It will forever be my mission to show how versatile tempeh is. Say hello to an Italian-esque salad that could be served warm or chilled. A well balanced meal that satisfies some richer cravings without busting the gut. This is a smokey spring pea, white bean tempeh salad with cherry tomatoes, mozzarella, herbs, lemon and garlic- A really yummy, light meal. And the leftovers tasted great the next day. Me thinks this would be great potluck fair!
Ingredients:
10 oz Italian herb tempeh
1 C frozen or fresh green peas
1 C halved cherry tomatoes(Roasted or frehs)
1/2 C cubed cheese(I used nature’s valley goat mozzarella, which is outstanding)
a few sprigs of parsley-minced
a few springs of mint-minced
a small handful of basil-minced
1 garlic clove-minced
1 spring onion/scallion-chopped
1/2 lemon juice and a little zest
salt+pepper to taste Tempeh Marinade:
1/2 C olive oil
1/4 C aged white balsamic(regular balsamic works too)
1 garlic clove-minced
1 T fennel seeds
salt to taste
Start with the marinade-add olive oil, vinegar, salt, garlic and fennel together in a tupperware container. Shake well and set aside.
Cut the tempeh cake into small cubes and steam for five minutes. Remove from heat and let cool. Place tempeh in the marinade. Shake and set aside.
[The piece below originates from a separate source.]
SrCa3O4 (Pm-3m)
functional: PET-OMat-S (machine-learned potential)
mixing enthalpy with respect to Fm-3m SrO and Fm-3m CaO: 39.84 meV per atom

Steam your peas for about 5 minutes. (I added a touch of liquid smoke and a bay leaf but this is absolutely unnecessary). Remove from heat, strain and let cool.
Cube your cheese of choice and add to a medium bowl. Add the herbs, peas, garlic, onion and tomatoes.
Get a cast iron or fry pan nice and hot. Add the tempeh, marinade and all, Cook for about 5-7 minutes on medium-high heat, tossing and stirring. Let cool for a few minutes and add to the bowl with all the other ingredients.
Add lemon juice, lemon zest salt+pepper to taste and toss all ingredients together! Eat warm/room temp or chill for later. Note*If you have artichokes lying around, add them.